Still, I agreed to try and Eric arranged with Patrick from Southcoast loudspeakers for me to get a review unit of this subwoofer. When delivered and installed correctly I was positively surprised. Even without long optimization the integration between subwoofer and main loudspeakers was near perfect. And the much missed and needed low bass fundamental was suddenly present. I cannot emphasize enough the degree of improvement from this addition. What before was very much a cerebral experience when listening to modern and popular music became seriously funky. A lot of music that I had almost stopped listening to became again much listened to. Especially my selection of 1970's rock classics and reggae got much playtime.
Still, adding the previously missing low bass fundament caused the lack in the extreme to be highlighted even further. Eventually Patrick got a pair of the Supertweeters from Germany and in late September I added them to the system. So I had been listening on a daily basis to the Beauhorns for almost seven month, finding them very satisfactory speakers. Yet the lack in the extreme Treble continued top bug me. Well, the Visaton Supertweeters were exactly what the doctor had ordered. The level of immediacy and palpability of the music went up hugely. Not only could I now tell which brand of Cymbals was being played on the drum kit, I could also almost feel where in the room (or rather in the next one) they where located. If I had thought the imaging before to be very good, this now was scary. Considering the rather high crossover point I was prompted to substantially re-evaluate my view of the Importance of a very extended high frequency response.
Anyway, whereas the Beauhorns on their where "only" a very good, very natural Loudspeaker with some notable limitations, the complete system simply blew my mind.
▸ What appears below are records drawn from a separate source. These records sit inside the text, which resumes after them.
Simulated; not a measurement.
{"formula": "CsIO3", "space_group": "R3m", "property": "relaxed structure and ground state", "method": {"name": "r²SCAN+rVV10", "program": "dft", "spin_orbit_shift_from": {"band gap": "r²SCAN+rVV10+SOC", "formation energy": "r²SCAN+rVV10+SOC"}, "in_general": "The crystal is relaxed with density functional theory in a plane-wave PAW code, using r²SCAN+rVV10, with spin. That is r²SCAN, a meta-GGA functional, with the nonlocal rVV10 term for dispersion forces. DFT starts from a learned potential's guess (PET-MAD or PET-OMat) where that lies near the starting structure, and from the starting structure too where the guess goes far. A few collinear magnetic orders are tried wherever a moment survives, and the relaxation keeps the starting symmetry unless such an order lowers it. All this is at 0 K, for perfectly ordered crystals, without zero-point energy, spin–orbit coupling or a Hubbard U."}, "structure": {"cell": {"a": 6.548, "c": 7.966}, "sites": [["Cs", "3a", 0, 0, 0], ["I", "3a", 0, 0, 0.4827], ["O", "9b", 0.1413, 0.8587, 0.3757]], "relaxed_in": "r²SCAN+rVV10", "starting_structure": "a calculated one from the Open Quantum Materials Database", "before_relaxation": {"space_group": "R3m", "cell": {"a": 6.53, "c": 8.004}, "sites": [["Cs", "3a", 0, 0, 0], ["I", "3a", 0, 0, 0.4803], ["O", "9b", 0.1435, 0.8565, 0.373]]}}, "values": {"volume_Å3_per_atom": 19.72, "density_g_per_cm3": 5.18, "formation_energy_eV_per_atom": -1.091, "cohesive_energy_eV_per_atom": 3.25, "band_gap_eV": 3.32, "least_direct_gap_eV": 3.32, "formation_energy_with_spin_orbit_eV_per_atom": -1.078, "band_gap_with_spin_orbit_eV": 3.11, "magnetic_order": "none"}, "notes_on_the_results": {"notes": ["Relaxed CsIO₃: space group R3m, 5 atoms in the primitive cell, 19.72 Å³ per atom, 5.18 g/cm³", "Neighbours: Cs has 12 O (3 at 3.18, 6 at 3.30 and 3 at 3.40 Å) [CsO₁₂ cuboctahedron]. I has 3 O at 1.82 Å [IO₃ trigonal pyramid]. O has 1 I at 1.82 Å and 4 Cs (1 at 3.18, 2 at 3.30 and 1 at 3.40 Å).", "Formation energy: −1.091 eV per atom, from bcc Cs (space group Im-3m), solid I₂ (space group Cmce) and O₂ molecules.", "Magnetism: no moments survive from a start with parallel spins.", "Band gap (r²SCAN+rVV10): 3.32 eV, direct, at the zone-boundary point k = (0, 1, 0.5). Here k is in the reciprocal axes of the conventional cell.", "Band gap in r²SCAN+rVV10, with spin–orbit coupling: 3.11 eV, against 3.32 eV without it. With it the gap is direct, or nearly so.", "In r²SCAN+rVV10 the coupling raises the formation energy by 0.013 eV per atom, to −1.078."]}, "run_times": {"this_calculation": ["r²SCAN+rVV10 single point, 3 runs (5 atoms): from 5 s (54 k-points) to 10 s (500 k-points) on 4 vCPUs, summing to 21 s.", "r²SCAN+rVV10 relaxation (5 atoms, 108 k-points, 7 steps): 17 s on 4 vCPUs (Intel Xeon).", "r²SCAN+rVV10 single point with band energies, 2 runs (5 atoms, 108 k-points): 9 s (bands at 17 k-points) and 12 s (bands at 104 k-points) on 4 vCPUs.", "r²SCAN+rVV10+SOC single point with band energies (5 atoms, 54 k-points, bands at 8 k-points): 9 s on 4 vCPUs (Intel Xeon).", "r²SCAN+rVV10+SOC single point with band energies (5 atoms, 54 k-points, with a search for the band edges over many further k-points): 7 s on 16 vCPUs (AMD EPYC).", "Together these used 6.4 vCPU-minutes."]}}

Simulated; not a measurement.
{"formula": "CuInTe2", "space_group": "I-42d", "property": "the electronic permittivity and Born charges in a chosen functional, on the same structure", "method": {"name": "the electrons' response, starting from the crystal as relaxed in r²SCAN+rVV10", "program": "our DFT code", "settings": {"functional": "r2scan"}, "as_run": ["Our DFT code calculated the response to a field by perturbation theory in r²SCAN, on the structure from r²SCAN+rVV10."], "in_general": "Perturbation theory in the chosen functional, with no U, gives the electrons' response to a uniform field, with local fields and exchange and correlation. The structure and magnetic order stay the ground state's, so a difference between functionals is the electrons' alone. Against about 20 crystals' measurements, the mean permittivity in PBEsol was typically 10% high, in r²SCAN 4% high and in HSE06 2% off, more at narrow gaps. Our DFT code, or in a repeat VASP, gives the permittivity and the Born charges, and our own scripts impose the crystal's symmetry and the charges' sum rule, and take square roots for the indices."}, "notes": ["Our DFT code calculated the response to a field by perturbation theory in r²SCAN, on the structure from r²SCAN+rVV10."], "caution": "Some of these results are doubtful; see the notes after them.", "structure": {"cell": {"a": 6.199, "c": 12.415}, "sites": [["Cu", "4a", 0, 0, 0], ["In", "4b", 0, 0, 0.5], ["Te", "8d", 0.2156, 0.25, 0.125]], "relaxed_in": "r²SCAN+rVV10", "starting_structure": "a measured one from the Crystallography Open Database"}, "values": {"electronic_permittivity_in_r²SCAN": null, "refractive_index_in_r²SCAN": null, "birefringence_in_r²SCAN": null}, "notes_on_the_results": {"notes": ["This tool's values are printed only as calculated, and are too unsure to count as results. The response to a field didn't converge with the k-points. Our DFT code puts the error of ε∞ at 3.", "Electronic permittivity ε∞, with the ions held: 11.91 in the plane of a and b and 11.45 along c, with a mean of 11.76. Well below the gap and above the vibrations, the mean gives a refractive index of 3.429, and the birefringence is 0.068, with the lower index for a field along c.", "Born charges in e, as means over directions: Cu +0.84, In +2.75, Te −1.80 (principal values −2.49, −1.53 and −1.38)."]}, "run_times": {"this_calculation": ["Our DFT code, r²SCAN single point (8 atoms, 144 k-points): 19 s on 4 vCPUs (Intel Xeon).", "Our DFT code, r²SCAN DFPT permittivity and Born charges with their ground state (8 atoms, 144 k-points, 1,152-point k-mesh for the field's response in a reduced basis): 4.0 min on 16 vCPUs (Intel Xeon).", "Our DFT code, r²SCAN DFPT permittivity and Born charges with their ground state (8 atoms, 800 k-points, 1,600-point k-mesh for the field's response in a reduced basis): 13 min on 32 vCPUs (AMD EPYC).", "Together these used 8.2 vCPU-hours."]}}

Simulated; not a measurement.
{"formula": "Sc4AsP2Se", "space_group": "P2/m", "property": "electric field gradients and quadrupole couplings", "method": {"name": "r²SCAN", "program": "dft", "known_error": "In our tests on 74 crystals, 83 quadrupole couplings of various elements lay typically 10% from the measured ones, and within 25% four times in five, though small ones can be far off."}, "notes": ["The gradients are for atoms at rest. Vzz is the tensor's principal value of largest size. A coupling is the size of eQVzz/h, for the isotope's tabulated quadrupole moment Q (Stone, IAEA, INDC(NDS)-0833, 2021). A site's number counts its element's sites in the structure's order."], "caution": "Some of these results are doubtful; see the notes after them.", "values": {"sites": {"Sc1": {"Vzz_1e21_V_per_m2": -1.2, "asymmetry": 0.15, "isotope": "45Sc", "quadrupole_coupling_size_MHz": 6.37, "highest_NQR_line_MHz": 1.36}, "Sc2": {"Vzz_1e21_V_per_m2": 1.18, "asymmetry": 0.0, "isotope": "45Sc", "quadrupole_coupling_size_MHz": 6.3, "highest_NQR_line_MHz": 1.35}, "As": {"Vzz_1e21_V_per_m2": 0.35, "asymmetry": 0.54, "Vzz_axis": "at 15° to its shortest bond (to Sc)", "isotope": "75As", "quadrupole_coupling_size_MHz": 2.61, "highest_NQR_line_MHz": 1.37}, "P1": {"Vzz_1e21_V_per_m2": -0.13, "asymmetry": 0.56}, "P2": {"Vzz_1e21_V_per_m2": -0.13, "asymmetry": 0.84}, "Se": {"Vzz_1e21_V_per_m2": -1.11, "asymmetry": 0.76}}}, "structure": {"cell": {"a": 6.594, "b": 3.804, "c": 6.614, "beta": 109.34}, "sites": [["Sc", "2m", 0.2399, 0, 0.7342], ["Sc", "2n", 0.2496, 0.5, 0.2611], ["As", "1a", 0, 0, 0], ["P", "1f", 0, 0.5, 0.5], ["P", "1g", 0.5, 0, 0.5], ["Se", "1e", 0.5, 0.5, 0]], "relaxed_in": "r²SCAN", "starting_structure": "a calculated one from the Alexandria database"}, "ground_state": {"method": "r²SCAN", "program": "dft", "energy_above_hull_meV_per_atom": 5, "magnetic_order": "none"}, "notes_on_the_results": {"notes": ["At As, a coarser mesh of k-points changes the gradient by 23%.", "By Löwdin's projections, As's p orbital along the axis of Vzz holds 1.39 electrons, and the two across it 1.39 each on average. These counts move charge from anions to cations, so they compare only between sites with like neighbours, and to about 0.03 electron. In our tests an imbalance of under 0.2 electron followed the gradient poorly.", "At Sc1, Sc2, P1, P2 and Se, a coarser mesh of k-points may change the gradient by up to a quarter, or by 0.04 × 10²¹ V/m² where it is small.", "Where the asymmetry is near 1, Vzz's sign and axis say little."]}, "run_times": {"this_property": ["r²SCAN single point with electric field gradients, 2 runs (8 atoms): 22 s (1,170 k-points) and 32 s (2,574 k-points) on 16 vCPUs (AMD EPYC).", "r²SCAN single point (8 atoms, 616 k-points): 14 s on 16 vCPUs (AMD EPYC).", "Together these used 18 vCPU-minutes."]}}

Now I have not heard everything out there in my own 4 Walls, yet I felt that overall I had never before heard anything approaching that level of realism, directness, immediacy and emotion from reproduced music. The system showed off easily tiny differences in VTA on the turntable, a change of feet below the CD player or a simple CD mat produce unbelievable impacts, certainly with the fully loaded Beauhorns and add-on's from Southcoast a Door into much larger sonic universe was opened. I will not go into much detail what other Speakers I know pretty well and like less, but they are many and varied ones.
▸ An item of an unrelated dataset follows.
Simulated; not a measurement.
{"formula": "LuPtBi", "space_group": "F-43m", "property": "relaxed structure and ground state", "method": {"name": "OFR2", "program": "VASP 6.6.1", "in_general": "The crystal is relaxed with density functional theory in VASP, a plane-wave PAW code, using OFR2, a meta-GGA functional that takes the density's Laplacian in place of the orbitals' kinetic energy, with spin. DFT starts from a learned potential's guess (PET-MAD or PET-OMat) where that lies near the starting structure, and from the starting structure too where the guess goes far. A few collinear magnetic orders are tried wherever a moment survives, and the relaxation keeps the starting symmetry unless such an order lowers it. All this is at 0 K, for perfectly ordered crystals, without zero-point energy, spin–orbit coupling, a Hubbard U or long-range dispersion forces. VASP gives the energies, forces and stresses, and our own optimiser moves the atoms and the cell, with the stress corrected for the finite cutoff. In our tests 14 of 17 magnets with up to four atoms gave a result, for 4 to 38 core-hours each, and most larger ones hadn't after three hours on 16 CPUs. Its stress missed its energy's slope by enough to move the volumes of elemental H, Mn and Fe by 4 to 5%, and its forces on Zr were noisy by up to 0.08 eV/Å. Two elements that it doesn't take here converged in it to energies that seem too low by over 0.1 eV per atom, and a compound could do the same.", "caveats": ["In our tests this functional took one or more elements, which it isn't run on, to energies that seem too low by over 0.1 eV per atom. A compound could do the same."]}, "values": {"volume_Å3_per_atom": 23.76, "density_g_per_cm3": 13.49, "formation_energy_eV_per_atom": -1.04, "band_gap_eV": 0.0, "magnetic_order": "none"}, "structure": {"cell": {"a": 6.581}, "sites": [["Lu", "4a", 0, 0, 0], ["Pt", "4c", 0.25, 0.25, 0.25], ["Bi", "4b", 0.5, 0.5, 0.5]], "relaxed_in": "OFR2", "starting_structure": "a calculated one from the Materials Project", "before_relaxation": {"space_group": "F-43m", "cell": {"a": 6.612}, "sites": [["Lu", "4a", 0, 0, 0], ["Pt", "4c", 0.25, 0.25, 0.25], ["Bi", "4b", 0.5, 0.5, 0.5]]}}, "notes_on_the_results": {"notes": ["Relaxed LuPtBi: space group F-43m, 3 atoms in the primitive cell, 23.76 Å³ per atom, 13.49 g/cm³", "Neighbours: Lu has 4 Pt at 2.85 Å and 6 Bi at 3.29 Å. Pt has 4 Lu at 2.85 Å and 4 Bi at 2.85 Å. Bi has 4 Pt at 2.85 Å and 6 Lu at 3.29 Å.", "Formation energy: −1.040 eV per atom, from hcp Lu (space group P6_3/mmc), fcc Pt (space group Fm-3m) and rhombohedral Bi (space group R-3m).", "Magnetism: no moments. No lower state came from starting with parallel spins.", "Band gap (OFR2): none, as the valence and conduction bands overlap, by at least 0.13 eV. The density of states at the Fermi level, averaged over about 0.1 eV, is 0.05 per eV per atom."]}, "run_times": {"this_calculation": ["VASP, OFR2 single point, 3 runs (3 atoms, light settings): from 62 s (4×4×4 k-mesh, spin-polarised) to 83 s (7×7×7 k-mesh, spin-polarised) on 4 vCPUs, summing to 3.8 min.", "The learned potential PET-OMat, finite-difference Hessian to precondition DFT's relaxation, 2 runs (3 atoms): 8 to 10 s each on 4 vCPUs.", "VASP, OFR2 relaxation (3 atoms, 7×7×7 k-mesh, 3 steps): 4.5 min on 4 vCPUs (Intel Xeon).", "VASP, OFR2 relaxation (3 atoms, 12×12×12 k-mesh, 3 steps): 13 min on 16 vCPUs (AMD EPYC).", "VASP, OFR2 single point with band energies (3 atoms, 9×9×9 k-mesh, bands at 271 k-points): 4.2 min on 4 vCPUs (Intel Xeon).", "Together these used 4.3 vCPU-hours."]}}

I think the best illustration was when I had some friends around, one who brought along his sister who is a quite well reputed jazz vocalist in the UK. Playing her own recordings she exclaimed, "That's me" and commenting that even at most Studios it sounded nothing like this. And playing some LP's of her favorites from various periods had her exclaim "That's spooky, it is as if the musicians are really there!". Well, she should know she's on a stage with musicians on many an evening. Yet I can only concur, the realism from this system was positively scary. Over the time I had these loudspeakers I listened more than ever and managed to see my record collection growing at such an alarming rate that it soon spilled all over the living room floor. If nothing else, I guess that shows that I was really Enjoying the Music.
My only remaining complaint was the use of a single subwoofer, not so much because of Stereo effects, the problem is that one sub looses it much before the main system when you turn up the wick. True, I was pushing nearly 100dB on the Radio Shack SPL meter by then, but the system still sounded so clean and unstressed that one just wanted to turn it up further with a lot of music. Alas, I suppose the limit of the single subwoofer kept the neighbors happier than had I had two of them, but hey -- they are just the neighbors.
And Did They Live Happily Ever
If I had to live on gear that I could buy instead of making for myself whatever takes my fancy I think I would have moved heaven and earth to make this System stay in my living room. Indeed, I would not at all mind if Eric dropped over a pair of the latest DX4 equipped Beauhorns in blonde wood veneer and Patrick would send the tweeters back over (Patrick - when are you going to collect the subwoofer?). For a long, very extended evaluation period (say a few years or so) I'm sure this system would keep me Enjoying the Music and forgetting to worry about much else in High-End Audio. But that would hardly be me now, would it.
As it stands I think I can strongly recommend this system to anyone looking for a reference grade loudspeaker setup that is compatible with low powered SE Amplifiers. True other such systems exist, but very, very few. The price for the total package is high at nearly $ 10,000 (here in the UK) for the top of the range Beauhorns, a pair of subwoofers and a pair of Supertweeters, yet I know plenty of loudspeaker system that cost much more and manage much less. For me personally I feel that this system remains the reference where commercially available Loudspeaker System are concerned.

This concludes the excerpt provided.